Talented luthier Roger Rossmeisl, who’d migrated from Rickenbacker to Fender in the early 1960s, designed Fender’s acoustic flat-top line and was tapped to work on the new thinline electrics. And one would think the company would have learned, from the unenthusiastic reception given the acoustics, that in the eyes of the guitar-buying public, Fender was as a solidbody builder.

Nevertheless, the Rossmeisl-designed Coronado guitars and basses were introduced in 1966; the one-pickup Coronado I bass was first, and the two-pickup Coronado II bass came along in ’67. Both were standard 30″-scale instruments, and our sample model is a primo first-year example of the two-pickup version. Note the rounded “egg” tuners and softened lower portion of the headstock silhouette (no “barb,” as found on Fender’s solidbodies). This is a possible validation of Rossmeisl’s involvement, as the headstock silhouette of Fender’s flat-top acoustics looked the same.

The bound neck with rosewood fretboard has block markers beginning on the first fret. The entire Coronado series maintained Fender’s original instrument construction philosophy, in that the neck on this bass and other Coronados was a bolt-on type. This bass has “18JUN67B” rubber-stamped on the neck butt, and “Cherry” penciled into the body cavity.

The long, thin, bound f-holes sidle up to a thumbrest and fingerrest set at opposing angles (the f-holes on Coronado I basses were unbound).
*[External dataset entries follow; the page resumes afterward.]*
{"formula": "AlScY", "sg": "Cmcm", "xc": "DFT-r2SCAN", "total magnetic moment per atom [μB per atom]": 0.0}
{"formula": "Hf4CdC3", "sg": "P63/mmc", "xc": "DFT-r2SCAN", "total magnetic moment per atom [μB per atom]": 0.0}
{"formula": "K3S3Si", "sg": "C2/m", "xc": "DFT-r2SCAN", "total magnetic moment per atom [μB per atom]": 0.0}
{"formula": "InTe", "sg": "I4/mcm", "xc": "HSEsol", "total magnetic moment per atom [μB per atom]": 0.0}
{"formula": "Ca2GeO4", "sg": "Fd-3m", "xc": "r2SCAN+rVV10", "total magnetic moment per atom [μB per atom]": 0.0}
{"formula": "Bi2O19Ta6", "sg": "P6_3/mcm", "xc": "DFT-r2SCAN", "total magnetic moment per atom [μB per atom]": 0.0}
{"formula": "Ga11Nb18V", "sg": "C2", "xc": "DFT-r2SCAN", "total magnetic moment per atom [μB per atom]": 0.0}
{"formula": "AlTi2Zn", "sg": "P4/mmm", "xc": "DFT-r2SCAN", "remark": "the magnetic order is undecided", "total magnetic moment per atom [μB per atom]": 0.5}
{"formula": "GaLiPo2", "sg": "I-42d", "xc": "r2SCAN+rVV10", "total magnetic moment per atom [μB per atom]": 0.0}
{"formula": "Al3Hf4", "sg": "P6/mmm", "xc": "DFT-r2SCAN", "total magnetic moment per atom [μB per atom]": 0.0}
{"formula": "B2O6PbSn", "sg": "R-3", "xc": "DFT-HSE06", "total magnetic moment per atom [μB per atom]": 0.0}
{"formula": "CN4Th2", "sg": "P-3m1", "xc": "DFT-r2SCAN", "total magnetic moment per atom [μB per atom]": 0.0}
{"formula": "Rb2SiTe5", "sg": "I4/mcm", "xc": "DFT-r2SCAN", "total magnetic moment per atom [μB per atom]": 0.0}
{"formula": "CsCuO2", "sg": "Cmcm", "xc": "DFT-HSE06", "total magnetic moment per atom [μB per atom]": 0.0}
{"formula": "CaCr2Mg28O32Zn", "sg": "Fmmm", "xc": "DFT-HSE06", "remark": "the magnetic order is undecided", "total magnetic moment per atom [μB per atom]": 0.0}
{"formula": "Ac4PbSe3", "sg": "I4/mmm", "xc": "r2SCAN+rVV10", "total magnetic moment per atom [μB per atom]": 0.0}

Simulation summary

Calculations on CrIr3 [Pm-3m] with optPBE-vdW yield a DOS within ~0.4 eV of E_F of 0.814 states/eV per atom, a spin polarization near the Fermi level of 37.06 %, a maximum spin magnetic moment on a single atom of 1.742 μ_B, a magnetocrystalline anisotropy per atom (positive favours an easy axis over an easy plane) of 0.000 meV/atom, a magneto-crystalline anisotropy energy (MAE) per volume (positive values favour an easy axis) of 0.000 MJ/m³ and an atomic orbital magnetic moment (most magnetic element) of 0.053 μ_B.
With PBEsol+U, we obtain for orthorhombic WMnO4 [Cmcm] (remark: not the ground state) a net magnetic moment μ of 0.83 Bohr magnetons per atom.
Calculations on M-type LuTaO4 [C2/c] with DFT-r2SCAN yield an atomic volume of 11.8 A^3/atom. When LuTaO4 (P2/c) is measured, the volume is 11.92 Å³/atom (diffraction).
With DFT-HSE06, we obtain for fluorite-type stannic oxide an atomic volume of 10.7 A^3/atom. In the lab, SnO2 (P42/mnm) shows a volume of 11.92 Å³/atom (diffraction).
With PET-OMat-S (machine-learned potential), we obtain for rhombohedral AIS [R-3m] an E_f of -0.36 eV per atom.
With rVV10, we obtain for rhombohedral NbS2H [R3m] a shear modulus (VRH average) of 33.86 GPa, a Young's modulus (Voigt–Reuss–Hill average) of 85.11 GPa, an elastic tensor component C11 of 215.2 GPa, an elastic tensor component C12 of 69.93 GPa, an elastic tensor component C13 of 12.55 GPa and an elastic tensor component C33 of 50.83 GPa.
With DFT-r2SCAN, we obtain for tetragonal Sr2HgSn [P4/mmm] a DOS within ~0.4 eV of E_F of 0.416 states/eV per atom.
Calculations on rhombohedral Hf3Te2Se [R32] with WC (remark: doubtful: it includes the strain energy of another functional's geometry) yield an E_f of -0.88 eV per atom.
Calculations on trigonal TaSeS [P3m1] (periodic 3/3 multilayer) with rev-vdW-DF2 yield an atomic volume of 20.9 A^3/atom.
With SevenNet-0 (machine-learned potential), we obtain for tetragonal aluminium telluride [I41md] an E_f of -0.48 eV per atom. As measured, Al2Te3 (phase not stated) has a formation enthalpy of -78 kcal/mol, or -0.676 eV/atom (298 K, combustion microbomb calorimetry).
With DFT-PBEsol, we obtain for orthorhombic lead hafnate [Amm2] a reciprocal of the direction-averaged inverse hole effective mass of 0.575 m₀.
With BEEF-vdW, we obtain for L12 ZrIr3 [Pm-3m] (remark: doubtful: it includes the strain energy of another functional's geometry) an E_f of -0.74 eV per atom.
Calculations on rhombohedral Pt3Cu2 [R-3m] with EAM (force field) yield an elastic tensor component C44 of 48.19 GPa, a highest zone-center phonon frequency of the computed cell of 247.8 cm-1, a Voigt-Reuss-Hill Poisson ratio ν_VRH of 0.365, a polycrystalline longitudinal sound velocity of 3.848 km/s, an aggregate shear-wave velocity V_S of 1.774 km/s and a Debye temperature (elastic) of 248.6 K.
Calculations on orthorhombic AgRhCo [Pmm2] with DFT-r2SCAN (remark: doubtful: it includes the strain energy of another functional's geometry) yield an E_f of 0.18 eV per atom.
With DFT-r2SCAN, we obtain for TiWSi2O8 [Imm2] (1 + 1 superlattice) (remark: doubtful) a DOS within ~0.4 eV of E_F of 0.293 states/eV per atom and a maximum spin magnetic moment on a single atom of 0.322 μ_B.
With PET-OMat-S (machine-learned potential), we obtain for tetragonal HfMn2AsP [P4/mmm] (periodic 1/1 multilayer) an incompressibility of 185 GPa.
Computed values

antipolar o-HfO2 (100) film (Pbca, freestanding, 4 cation layers thick), indexed with a = 10.0 Å, b = 5.2 Å, c = 5.0 Å, no adsorbates
functional: r²SCAN+rVV10
remark: not checked against measurements; it may have no barrier to the lower form; only metastable
specific surface energy (mean of both faces): 2.36 J/m2
ΔE_tot w.r.t. the bulk P21/c phase: 993.4 meV per cation
energy relative to the most stable structure found for this film: 143 meV per cation
absolute value of the vacuum-level discontinuity across the film: 0.00 eV

a free-standing (-111) film of 6 cation layers cut from monoclinic (P21/c) ZrO2, bare
functional: one-shot HSE06 on r²SCAN+rVV10 orbitals and geometries
remark: not checked against measurements
specific surface energy (mean of both faces): 1.04 J/m2
ΔE_tot w.r.t. the bulk P21/c phase: 240.3 meV per cation

freestanding (-111)-oriented monoclinic Hf0.5Zr0.5O2 (P21/c) thin film with a thickness of 5 cation layers, layered Hf/Zr ordering, 4 adsorbed H2O per face, 44 Å² surface cell
functional: LDA on r²SCAN+rVV10 geometries
remark: the same calculation in r2SCAN+rVV10 missed its lab check
specific surface energy (mean of both faces, relative to the crystal and free H2O at 0 K): -0.83 J/m2
E_ads per H2O on the clean slab (negative if exothermic): -1.492 eV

Simulation summary

DFT (r2SCAN) run on MgPt6In in No. 123 finished: d_NN(Mg–Pt) = 2.77 angstrom, nearest-neighbour Pt–Pt distance = 2.77 angstrom, d_NN(Pt–In) = 2.80 angstrom
DFT (r2SCAN) run on CsCo2P2 in No. 139 finished: imaginary part of the interband dielectric function at 3 eV = 5.7, imaginary part of the interband dielectric function at 5 eV = 4.2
| Formula | Space group | Theory | Average volume per atom [Å³/atom] |
|---|---|---|---|
| Ca2Ti6O11N2 | Cm | r2SCAN | 12.2 |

First-principles data

We ran r2SCAN+SOC on the tantalum vanadium silicide TaVSi [P4/nmm] and found that its atomic volume is 14.5 A^3/atom. We ran r2SCAN meta-GGA on AsB<sub>3</sub>P<sub>2</sub> [P3m1] and found that its atomic volume is 12.3 A^3/atom.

AlBN2 (space group P-4m2) | MS2 | CBM effective mass: 0.41 m₀
rock-salt calcium selenide, -2% biaxial strain in the (001) plane | AM05 | calculated direct band gap: 2.741 eV [observed: unstrained CaSe (NaCl structure, Fm-3m): smallest direct gap = 4.9 eV (2 K, at X)]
With RPBE//rev-vdW-DF2, we obtain for the surface reaction CH3C(C)CCH3_ads → CH3C(C)CCH2_ads + H_ads on single-crystal Ru(0001) (remark: not checked against measurements) a reaction energy at infinite separation of the adsorbed species of -0.22 eV.

Calculations on the reaction Ru(EtCp)(NC4H4) → C11H12NRu* + H* (by C-H scission; Ru(EtCp)(NC4H4) = (ethylcyclopentadienyl)(pyrrolyl)ruthenium) on clean (110) surface of molybdenum (1.12 nm² periodic slab model) with rev-vdW-DF2//r2SCAN+rVV10 (remark: not checked against measurements) yield an energy of the adsorbed products relative to the separated reactants, with surface annealing of -4.90 eV.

Simulation summary

- Mn5GeSi2 in Amm2, No. 38, B at an interstitial site (B_i): r²SCAN B binding energy (one added atom) 0.26 eV, relaxation volume of one B interstitial -0.6 Å³, total magnetic moment of the cell with one extra B atom relative to the pristine cell -2.46 Bohr magnetons
- SiTe in P-3m1, (0001) surface: r2SCAN+rVV10 work function 4.57 eV
- NaPb3Te4 in Cmmm, No. 65, (130) face: r2SCAN+rVV10 specific surface energy 0.41 J m-2
- orthorhombic perovskite cadmium hafnate: r²SCAN shear modulus 85 GPa, Young's modulus E 223 GPa
- Ba4Sn3O10 in Cmce, No. 64: r²SCAN density 6.37 g/cm3, formation energy with respect to competing phases 80 meV atom⁻¹, energy of cohesion 5.17 eV per atom
- Ba16Zn8OsW7O48 in Fm-3m, No. 225: r²SCAN shear modulus 62 GPa, Young's modulus E 162 GPa
- MgBeSe2 in Pna2_1, No. 33: HSE06 calculated VBM–CBM gap 4.12 eV
- Ca16Mg7CuBi16 in P1, No. 1: r2SCAN+rVV10 shear modulus 22 GPa, Young's modulus E 54 GPa
- SrGeO3 (strontium germanate) in P2_1/c, No. 14: HSE06 calculated minimum direct band gap 5.14 eV [experimental value: SrGeO3 (cubic perovskite, Pm-3m): smallest direct gap 3.5 eV]
- SrMg4Zn in Pmma, No. 51: r²SCAN density 2.71 g/cm3, formation energy with respect to competing phases 9 meV atom⁻¹, energy of cohesion 1.79 eV per atom, density of states at the Fermi energy 0.45 per eV per atom
- ScTi2N2 in P-3m1, No. 164: r2SCAN+rVV10 maximum on-site magnetic moment 0.28 Bohr magnetons, volume magnetization μ0M 0.00 T, magnitude of the spin polarization at the Fermi level 0.00 %, energetic preference for ferromagnetism over the lowest-lying alternative ordering -7 meV per magnetic atom
- RhHf7O16 in P1, No. 1: HSE06 calculated VBM–CBM gap 2.10 eV
- PaSc3 in P-6m2: PBEsol shear modulus 39 GPa, Young's modulus E 98 GPa
- V4Ge2C in P-62m, No. 189, (11-20) face: r²SCAN (remark: on the VGe side of (11−20), with the saddle 1.00 eV below the gas) r2SCAN E_act for surface dissociation of H2O (gas-phase initial state) 0.00 eV
- Bi2O2Te (bismuth oxytelluride) in I4/mmm, No. 139, species: O2: r²SCAN decomposition energy per O2 released 4.30 eV per molecule, weight fraction released as O2 in the first step 5.5 %
- Sr7Cu8CoO16 in Cm, No. 8: r2SCAN+U formation enthalpy -1.82 eV per atom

Calculations on Zn$_{4}$OTe$_{2}$S (P$\bar{4}$2m) with DFT (LDA) (remark: doubtful: it includes the strain energy of another functional's geometry) yield a ΔH$_{mix}$ relative to Zn$_{4}$OS$_{3}$ (P$\bar{4}$3m) and Zn$_{4}$OTe$_{3}$ (P$\bar{4}$3m) of 43.96 meV/atom.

The bridge is a unique stair-step intonatable unit, and the tailpiece is another indication of the Rossmeisl presence – the traditional Fender “Flying F” is there, and Rossmeisl designed a similar “R” tailpiece during his tenure at Rickenbacker. What’s more, the control knobs (two volume, two tone) sure do look like they’d be at home on a Ric guitar or bass…

The pickups on the Coronado series were uninspiring and fraught with problems, including a propensity to feed back, according to longtime Fender employee Bill Carson, who also recalled in his autobiography, Bill Carson: My Life and Times With Fender Instruments , that “the point of no return” had been reached in production commitment to the series before the pickup problems could be solved. His recollection included pronouncing the Coronado project a “fiasco.”
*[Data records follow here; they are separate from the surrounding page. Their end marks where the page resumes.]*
Calculated properties

r2SCAN+rVV10 gives PdRb2BrCl3 (space group Amm2) an a-axis hole mass m_h,a of 2.3 m₀ and an effective mass of holes in the b direction of 48 m₀.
Calculated properties

* La3PaO7 (Cmcm): r2SCAN+rVV10 (remark: or more) electron mass in the heaviest direction 50 mₑ
* NaBiTi2O6 (I4mm): r2SCAN (remark: or more) electron mass in the heaviest direction 50 mₑ, hole mass in the heaviest direction 50 mₑ
* LiBiTiO4 (P2/c, #13): r2SCAN+rVV10 (remark: or more) electron mass in the heaviest direction 50 mₑ, hole mass in the heaviest direction 50 mₑ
First-principles data

C40 VSi2(0001) (P6222), 6.3 Å thin film by RPBE -> density of states within about 0.2 eV of the Fermi level 0.598 states/eV per atom, spin polarisation near the Fermi level -5.34 %, largest spin moment on one atom 1.151 μB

Computed values

According to r2SCAN + transition-state theory with r2SCAN vibrations, the Hf adatom on the Al termination of DO22 Al₃Hf(112) (as-cleaved surface cell kept, top atoms shifted to the lowest minimum found) (remark: this method missed its lab check on pure metals' adatoms; its lowest form is Hf on Al's site plus Al adatom; a lower path may exist; no saddle was resolved above the path's highest minimum; the saddle point is unconfirmed; uses lower magnetic states in which it wasn't relaxed) has a log₁₀(D⊥ / cm² s⁻¹) of the defect at 300 °C, perpendicular to [111̄] of -16.3, a log10 of the surface mass-transport diffusivity δD (cm³/s) at 100 °C across [111̄], stoichiometric crystal of -52.9, a log10 of the surface mass-transport diffusivity δD (cm³/s) at 300 °C across [111̄], stoichiometric crystal of -37.8 and a log10 of the surface mass-transport diffusivity δD (cm³/s) at 400 °C across [111̄], stoichiometric crystal of -33.6.
At the PBEsol + transition-state theory with r2SCAN vibrations level, the Al adatom on the Al/Hf-terminated (001) surface of CrB-type HfAl (surface reconstruction not considered) (remark: the same calculation in r2SCAN missed its lab check on pure metals' adatoms; this ideal face wouldn't be stable in equilibrium) shows a log₁₀(D⊥ / cm² s⁻¹) of the defect at 300 °C, perpendicular to [100] of -14.9.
Simulation summary

Calculations on LiPt (P-6m2) with PBEsol + Boltzmann transport (remark: the same calculation in r2SCAN missed its lab check) yield an electron mean free path in the a direction at 295 K, as the ρλ product over the electron-phonon resistivity of 21.1 nm, an EMFP at 295 K, ∥ c (ρλ product / phonon-limited resistivity) of 25.9 nm, a current-weighted electron mean free path along the a axis at 295 K of 22.4 nm and a current-weighted electron mean free path along the c axis at 295 K of 27.1 nm. Calculations on diamond (Fd-3m) with N on 0.781% of the C sites (1.4×10²¹ cm⁻³) (periodic array of neutral dopants, at the undoped r2SCAN lattice, site symmetry 3m, no spin-orbit coupling) with HSE06 on r2SCAN geometries (remark: not checked against measurements) yield a minority-spin VB edge shift (doped − undoped), lowest split level of -0.047 eV, a spectral weight of the lowest minority-spin level formed by the splitting of the top of the valence band of 66 %, a ΔE_VBM (doped − undoped, 2nd-lowest sublevel, minority spin) of 0.110 eV and a spectral weight of the second-lowest-energy component of the split valence band maximum in the minority-spin channel of 31 %. Calculations on the band of the bend of OH bonded to Si (the highest in wavenumber of 4 such; one mode per cell) at the reacting site before the step O-H* + HfCl4 → O-HfCl3* + HCl on amorphous SiO2 with 4.1 OH/nm² (supercell cross-section 1.5 nm²) with GGA-PBEsol (remark: such values missed their lab check in r2SCAN+rVV10; one small patch, and a learned potential made the glass) yield a harmonic vibrational frequency of 1122 1/cm. With HSE06 on r2SCAN+rVV10 geometries, we obtain for a slab model of the monoclinic ZrO2 (010) surface (P21/c, free-standing, 7 cation layers) (no adsorbates) (remark: not checked against measurements; the k-mesh can miss a band edge) a mean electron affinity χ of the two faces, referenced to the bulk conduction band minimum of 3.60 eV.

Q: What does r²SCAN give for TaMn4Rh (F-43m)?
A: The average spin moment ms per Mn site including the moments it induces is 2.95 μB.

Simulation summary

LiNbO3-type ZnSnO3 (R3c), Bi substituting for Zn, 1 in 8 by r2SCAN => unit-cell parameter a 5.367 Å, cell length c 14.07 Å, mean dopant–neighbour distance over the 3 closest atoms 2.261 Å, change in cell volume per atom 4.125 %
YTaN2O (Pmc21), Lu substituting for Y (next to 6 N and 2 O), 1 in 8 by r2SCAN => unit-cell parameter a 7.848 Å, lattice parameter b 5.490 Å, cell length c 5.693 Å, mean dopant–neighbour distance over the 8 closest atoms 2.496 Å, change in cell volume per atom -0.427 %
DFT results

rigid-ion Morse (force field) gives ordered Mg₀.₅Zn₀.₅O in P3m1 (biaxially strained by +2.4% in the (0001) plane) an energy relative to the unstrained cell of 4.697 meV/atom and a mean in-plane stress, positive in tension of 1.846 GPa.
| crystal | symmetry | system | method | remark | electron affinity χ [eV] | experimental value |
|---|---|---|---|---|---|---|
| GaN | - | (10-10) film, about 11 Å thick, with Sc for the outermost Ga | vdW-DF-cx | - | 1.66 | - |
| GaAl2P3 | Imm2 | (010) surface, 5.8 Å film | PW91 | - | 4.98 | - |
| lead bromide (PbBr2) | P63mc | nanosheet, N = 4 layers | GGA-PBEsol | doubtful | 4.10 | - |
| SnPb2S3 | Immm | (100) surface, 8.3 Å slab | r²SCAN | - | 3.30 | - |
| ZrO2 | P42/nmc | (100) surface, 3.6 Å film | revPBE | - | 2.55 | ZrO2 (phase not stated): electron affinity 2.4 eV |
| 2H delafossite copper aluminum oxide | - | (11-20) surface, 4.3 Å slab | optB88-vdW | - | 3.62 | - |
| MgZnBr4 | P2/m | sheet, 1 layer | PBE+D4 | - | 3.58 | - |
| GeSiO4 | P-421m | (100) surface, 8.6 Å film | r²SCAN | - | 5.20 | - |
| SiC | P-6m2 | sheet, 2 layers | rev-vdW-DF2 | doubtful | 3.38 | SiC (4H, P63mc): electron affinity 3.6 eV |
| InGaP2 | Pmn21 | (100) surface, 6.0 Å film | PBE+D3(BJ) | - | 4.68 | - |
| PbBi2Se4 | R-3m | sheet, 2 layers | HSE | - | 4.99 | - |
| LiAgF2 | Pmn21 | (110) surface, 8.5 Å film | SCAN | - | 4.69 | - |
| In3P2Sb | I-4m2 | (100) surface, 8.8 Å slab | GGA-PBE | - | 4.09 | - |
| ordered PbSe0.6Te0.4 | C2/m | (100) surface, 19.4 Å slab | GGA-PBE | - | 4.10 | - |
| MgTiN2 | Pnma | (001) surface, 3.6 Å slab | PBE+rVV10L | - | 2.74 | - |
| InGaAlAs3 | - | (010) surface slab, thickness ≈ 10 Å, indexed as {100} in the underlying tetragonal cell, P substituted for the outermost As | GGA-PBE | - | 4.27 | - |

DFT results

Task: estimate the r²SCAN-L result for LuAlSi2 (P-3m1).
Answer: DOS near E$_F$ (about ±0.2 eV) 0.246 states/eV per atom

Q: What does TASK give for ZnCdMgSe$_3$ (P6$_3$mc)?
A: The calculated minimum direct band gap is 2.614 eV.

Task: estimate the B3LYP result for ordered BCl$_{1.5}$I$_{1.5}$ (P$\bar{6}$) (1.5 GPa).
Answer: calculated bandgap 3.82 eV

Task: estimate the r2SCAN result for SnGe$_2$STe$_2$ (P$\bar{3}$m1) (1 GPa).
Answer: unit-cell edge length a 4.152 angstrom, c 10.19 angstrom, mass density 6.014 g/cm^3, avg. NN distance r$_{NN}$ 2.887 angstrom, minimum first-shell distance around Sn 3.119 angstrom and maximum distance from Sn to its first-shell neighbors 3.119 angstrom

The term “flop” could also apply to what happened when a player strapped one on. Coronados were fully hollow, unlike the Gibson and Guild instruments, which had a center block of wood running through the middle of their thinline bodies, for sonic and ergonomic reasons. Accordingly, donning a Coronado bass (with a longer and heavier neck than a guitar) revealed a strong tendency for its headstock to take a dive toward the ground.

Variants of Coronado thinlines over the years included the Wildwood series (bodies made from beechwood trees that had been injected with dye while growing), and the ghost-like Antigua series, which had an off-white-and-grey finish.

No bass player of renown was regularly seen plunking on a Coronado when the series was in production, nor are Coronados highly soughtafter in the vintage market because of any unique sonic properties.

The failure of the Coronado thinlines as the first series introduced by CBS/Fender was a harbinger of the problems – to include marketing, design, and ultimately, quality – that would plague the company for the two decades of CBS’s ownership.

This Fender Coronado II bass is a historical instrument, relatively collectible for its own inherent reasons, and makes for a nice piece of (cherry-flavored?) eye candy. But sometimes, looks ain’t everything!



Fender Coronado II SN246768, in Cherry Red.